So, about a month ago I quietly sent out a handful or TTM requests to some players who admittedly were longshots. These were guys I did not expect to get ANYTHING in return, but figured it was worth a shot since it was pretty early in the year. Well, the first one returned, and lo and behold it was longest shot of all, Yu Darvish.
The Iranian-Japanese right-handed pitcher has been one of the best pitchers in baseball since he came to the Major Leagues in 2012. So, on Friday night, my wife and I were having dinner at a local establishment, sitting at the bar, and in the background I heard that Darvish had a perfect game going through 7 innings. Surprise!
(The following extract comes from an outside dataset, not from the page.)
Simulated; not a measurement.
{"formula": "SrRuTeO6", "space_group": "P312", "property": "lattice thermal conductivity", "of": {"temperature_K": 600}, "method": {"name": "the phonons' Boltzmann equation with three-phonon, four-phonon and isotope scattering but none by spins, and wave-like tunnelling between branches, on forces from r²SCAN", "program": "The DFT code, phono3py 4.13 and FourPhonon 1.3, with our own scripts for the force constants", "known_error": "In our test of r²SCAN near 300 K on 7 crystals with such strongly damped phonons, it was typically a factor of 1.4 from the measured value, and mostly too low. None of those was a metal or a magnet, or held hydrogen."}, "notes": ["The crystal is taken as perfectly ordered, and any mixing of its elements on one kind of site, as in a solid solution, would usually lower the conductivity, and greatly if their masses differ widely.", "The conductivity is a mean over directions, for the perfect lattice as it is at 0 K, whether or not that survives to this temperature.", "The force constants were fitted to the forces in 78 randomly displaced supercells, with Born charges found by perturbation theory with PBEsol+U, on the crystal as relaxed in that, with a U of 3.5 eV on Ru.", "The forces are those of the antiferromagnetic state that was calculated, at 0 K. Heat that the spins carry is left out, and so is their scattering of phonons. That scattering would lower the lattice's part, above all where the spins are disordered. In our test at 300 K, MnF₂, MnO and MnTe, and NiO and Fe₂O₃ with a U, came out at 0.7 to 1.4 times their measured conductivities, but Cr₂O₃ at 3.4 times.", "The strongest bonds set the cubic forces' share, which says little of a loosely held atom.", "The carriers' medians are weighted by the heat that each mode carries, and that of the free path needn't be the product of the other two. These medians follow whichever modes still carry the heat, so more scattering can raise them.", "Branches are counted from the lowest at each wavevector.", "The phonons' mesh has 1,089 wavevectors, and a listed mode's share of the heat is that of all its equivalent wavevectors together. The modes nearest Γ also stand for the longer waves that the mesh misses, so their shares, and those of the lowest frequencies, depend on the mesh.", "Tunnelling between branches is in the conductivity, and is left out of the shares of the heat and of the medians.", "The heat capacity and the diffusivity too are the vibrations' alone.", "Wavevectors q are in the reciprocal axes of the conventional cell.", "The values leave out spin–orbit coupling.", "The remaining notes are on the crystal's structure and ground state.", "The magnetic orders were compared without spin–orbit coupling, which is strong on Ru, and can change which is lowest.", "r²SCAN can choose the wrong magnetic order, or give one to a crystal that really has none."], "caution": "Some of these results are doubtful; see the notes after them.", "values": {"conductivity_W_per_m_K": 2.6, "conductivity_by_axis_W_per_m_K": {"a": 3.1, "b": 3.1, "c": 1.6}, "isotopically_pure_conductivity_W_per_m_K": 2.6, "conductivity_in_100_nm_grains_W_per_m_K": 2.2, "conductivity_by_axis_within_one_100_nm_grain_W_per_m_K": {"a": 2.6, "b": 2.6, "c": 1.3}, "frequency_below_which_heat_is_carried_in_100_nm_grains_cm-1": {"50%": 72, "90%": 186}, "percent_of_heat_by_the_lowest_three_branches_in_100_nm_grains": 77, "lattice_thermal_diffusivity_mm2_per_s": 0.96, "isochoric_heat_capacity_MJ_per_m3_K": 2.7, "heat_carriers": {"median_free_path_nm": 12, "median_speed_km_per_s": 2.8, "median_lifetime_ps": 4.0, "percent_of_heat_capacity_that_carries_half_the_heat": 1.0}, "frequency_below_which_heat_is_carried_cm-1": {"50%": 67, "90%": 172}, "percent_of_heat_by_frequency_cm-1": {"0 to 50": 30, "50 to 100": 48, "100 to 150": 8, "150 to 200": 6, "200 to 250": 1, "250 to 300": 2, "over 300": 4}, "percent_of_heat_by_branch": {"1": 20, "2": 24, "3": 37, "4": 2, "5": 2, "6": 2, "7 to 27": 13}, "modes_that_carry_the_most_heat": [{"branch": 3, "at": "q = (1/11, 0, 0)", "equivalent_wavevectors": 6, "frequency_cm-1": 44, "speed_km_per_s": 6.5, "lifetime_ps": 14, "percent_of_heat": 8.6}, {"branch": 3, "at": "q = (1/11, 0, 1/9)", "equivalent_wavevectors": 12, "frequency_cm-1": 51, "speed_km_per_s": 5.7, "lifetime_ps": 5.9, "percent_of_heat": 5.0}, {"branch": 2, "at": "q = (1/11, 0, 1/9)", "equivalent_wavevectors": 12, "frequency_cm-1": 29, "speed_km_per_s": 2.8, "lifetime_ps": 15, "percent_of_heat": 3.0}, {"branch": 3, "at": "q = (0, 0, 1/9)", "equivalent_wavevectors": 2, "frequency_cm-1": 31, "speed_km_per_s": 4.3, "lifetime_ps": 29, "percent_of_heat": 3.0}, {"branch": 3, "at": "q = (1/11, 1/11, 0)", "equivalent_wavevectors": 6, "frequency_cm-1": 75, "speed_km_per_s": 6.1, "lifetime_ps": 6.9, "percent_of_heat": 2.9}, {"branch": 1, "at": "q = (1/11, 0, 1/9)", "equivalent_wavevectors": 12, "frequency_cm-1": 26, "speed_km_per_s": 3.2, "lifetime_ps": 10, "percent_of_heat": 2.8}, {"branch": 3, "at": "q = (2/11, 0, 1/9)", "equivalent_wavevectors": 12, "frequency_cm-1": 88, "speed_km_per_s": 5.5, "lifetime_ps": 3.5, "percent_of_heat": 2.1}, {"branch": 3, "at": "q = (2/11, −1/11, 1/9)", "equivalent_wavevectors": 6, "frequency_cm-1": 72, "speed_km_per_s": 5.1, "lifetime_ps": 6.3, "percent_of_heat": 1.7}], "heat_capacity_weighted_anharmonic_linewidth_percent_of_frequency": 5.4, "cubic_forces_at_classical_thermal_displacements_percent_of_harmonic": 22, "four_phonon_percent_of_heat_carrying_phonons_scattering": 7, "tunnelling_percent_of_conductivity": 17}, "structure": {"cell": {"a": 5.241, "c": 5.361}, "sites": [["Sr", "1a", 0, 0, 0], ["Ru", "1d", "1/3", "2/3", 0.5], ["Te", "1f", "2/3", "1/3", 0.5], ["O", "6l", 0.3829, 0.0069, 0.7036]], "relaxed_in": "r²SCAN", "starting_structure": "a calculated one from the Alexandria database"}, "ground_state": {"method": "r²SCAN", "program": "dft", "energy_above_hull_meV_per_atom": 0, "magnetic_order": "antiferromagnetic", "kind_of_order_is_decided_in_this_method": false}, "notes_on_the_results": {"notes": ["The conductivity would be 6% higher without four-phonon scattering, and unchanged in the relaxation-time approximation.", "Our own correction for the longest sound waves, which phono3py's mesh samples poorly, gives 10% of the conductivity.", "The grains' walls are taken to scatter every phonon. The conductivity in grains includes 0.43 W/(m K) of tunnelling, which was calculated again with the walls' scattering added to the modes' widths. The values by axis within one grain include tunnelling.", "Tunnelling isn't calculated again for the mean values without four-phonon scattering and with one isotope of each element, but is held at 0.43 W/(m K).", "By the fitted force constants, the lowest optical mode at Γ is 125 cm⁻¹, moving the atoms mostly perpendicular to c, with 78% of its kinetic energy on Sr; and the lowest mode of the waves that double the cell, at L, is 57 cm⁻¹, moving the atoms mostly perpendicular to c, with 36% of its kinetic energy on Sr, 25% on Te, 20% on O and 18% on Ru. A mode can be low because its atoms are heavy, so these shares needn't show which atom is held most loosely.", "At 600 K its phonons are strongly damped. Heat then also shifts their frequencies, which is left out, and can change the value by a third or more.", "A separate calculation of its harmonic spectrum, by frozen waves, found no imaginary mode at its own wavevectors.", "The remaining notes are on the crystal's structure and ground state.", "The magnetic order is undecided, since the lowest states are too close to rank with confidence.", "The gap depends on the order: in r²SCAN and on the same k-points, another state, with a net moment of 2.0 μB per formula unit, has a gap that is 0.10 eV narrower.", "Without a U, the gap in r²SCAN of a compound with moments on an open d shell can be several times too narrow."]}, "run_times": {"this_property": ["Drawing of randomly displaced supercells: 2 s on 4 vCPUs (Intel Xeon).", "r²SCAN single point, 82 runs (spin-polarised): from 17 s (54 atoms, 2×2×2 k-mesh) to 89 s (90 atoms, 12 k-points) on 16 vCPUs (AMD EPYC), summing to 66 min.", "PBEsol+U single point, 5 runs (18 atoms, spin-polarised): from 11 s (32 k-points, light settings) to 33 s (196 k-points) on 4 vCPUs (AMD EPYC), summing to 86 s.", "PBEsol+U search for the lowest filling of the orbitals, 2 runs (18 atoms, 12 k-points, spin-polarised, light settings): 7 to 49 s each on 4 vCPUs (AMD EPYC).", "PBEsol+U relaxation (18 atoms, 48 k-points, spin-polarised, 5 steps): 23 s on 4 vCPUs (AMD EPYC).", "PBEsol+U single point with band energies, 3 runs (18 atoms, 196 k-points, spin-polarised): from 13 s (bands at 20 k-points) to 21 s (bands at 42 k-points) on 16 vCPUs (AMD EPYC), summing to 49 s.", "PBEsol+U DFPT permittivity and Born charges with their ground state (18 atoms, 108 k-points, further k-points of its own for the field's response, spin-polarised): 35 s on 16 vCPUs (AMD EPYC).", "phono3py and FourPhonon, phonon Boltzmann transport with three-phonon scattering and randomly sampled four-phonon processes, after a fit of force constants to given forces (9 atoms, 1,089 three-phonon q-points): 5.0 min on 16 vCPUs (AMD EPYC).", "Together these used 19 vCPU-hours."]}}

Then out of nowhere, my wife tells me that I got a small envelope in the mail at my mother-in-law’s house and she pulled it out of her purse. It’s the Darvish return envelope! (Worth noting that my wife has no idea who the envelope is from, other than “Y.D.,” the initials that I placed on the envelope
I rip it open at the bar (kinda funny to watch me do this I bet) and instantly see that my 2012 Topps Darvish rookie card is within the envelope, but is unsigned. Behind the Topps card is an over-sized card often given away by clubs, and it’s signed … digitally.
Waste of time.
Whatever term or phrase you want to describe this situation I suppose could be justified. But what you cannot say is that Darvish is a bad guy for not signing. There are lots of players — let alone mega superstars — who simply do not signed through the mail and their requests simply go un-returned.
So while I did not get a real Darvish autograph in this attempt, it was still a cool story, given the circumstances. And I do appreciate the return.
On a side note, a day later I received this TTM return, I did receive a real Darvish autograph, one that I purchased on eBay a week earlier. It’s the pictured 2012 Topps Chrome Rookie Autographs, graded BGS 9.